I power-walked inside and texted Nikki.
"Thunder??"
"And it smells like rain."
"This has been your update."
I was standing in front of my computer, putting my phone down, when I heard the static patter of a million little droplets scattering over leaves and grass. My eyebrows shot up. I walked back outside and dark splotches had begun to speckle the courtyard walkway. Thunder, unmistakable now, growled overhead. From somewhere nearby, dogs began to bark like they'd forgotten what to do when water fell from the sky. Two teenagers and an older man I see walking around the complex most mornings -- a little hunched, thin white hair rimming his head, just then wearing black slacks and a striped blue and white button-down -- stood in the center of the grass looking up at the clouds, all three of them grinning so wide I could nearly see their tongues. One of the boys whooped.

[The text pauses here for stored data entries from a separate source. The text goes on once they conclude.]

Co2CuAl (C2/c) by DFT-r2SCAN → net magnetization 0.8 μB per atom
PtNi3 (C2/m), (100) surface, 8.5 Å film by DFT-PBE → net magnetization 0.7 μB per atom
VNbAs2Br2 (Cm), sheet, 2 layers by PBE+D3(BJ) → net magnetization 0.2 μB per atom
bcc Fe (Im-3m), (111) surface, 7.2 Å film by PBE+rVV10L → net magnetization 2.4 μB per atom
CoPd (Pmmn), (100) surface, 6.6 Å film by DFT-PBEsol → net magnetization 1.1 μB per atom
NiFe, slab cut parallel to the (110) plane, approx. thickness 10 Å, Ru instead of the outermost Fe by DFT-PBE → net magnetization 1.3 μB per atom
MgMnGe (P4/nmm), (100) surface, 7.8 Å film by vdW-DF-C09 → net magnetization 0.8 μB per atom
NaCrSe2 (R-3m), (11-20) surface, 3.8 Å film by DFT (LDA) → net magnetization 0.8 μB per atom
ScFeCl$_{6}$ (#146) by DFT (LDA) → net magnetization 0.6 μB per atom
Fe$_{3}$Ni$_{3}$Au$_{2}$ (#10) by DFT-PBEsol → net magnetization 1.2 μB per atom
CrMnTe2 (R3m), (11-20) surface, 8.9 Å film by DFT (LDA) → net magnetization 1.9 μB per atom
Sr$_{2}$MoCrO$_{6}$ (#123) by SCAN (remark: not the ground state) → net magnetization 0.3 μB per atom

The man shouted and raised his fists as high as he could above his head. He was laughing. I chuckled watching him, forgot to close my mouth. The man turned and looked up at someone on one of the upper floors of the block across from me. He unclenched his fists and shook his open palms at them, like, can you believe it? Kids cycled around the road that rings the apartment buildings, their chatter suddenly three octaves giddier. A security guard ran by for reasons I do not know and do not care about. It was all happening. Someone hollered from somewhere out of sight. The older man, his shoulders now drenched, scrubbed the top of his head like he'd just lathered it with shampoo. Water splashed off my balcony rail and onto my arm hair like dew. My cat, sitting on the railing, looked at me with an expression I can only describe as confusion. The patter rose until it sounded like the rain gods were shushing us. A few minutes later the older man decided he had gotten wet enough and began walking toward the elevators, his arms swinging from side to side in a little dance.
I walked back inside and texted Nikki, "Rain!!!!!!"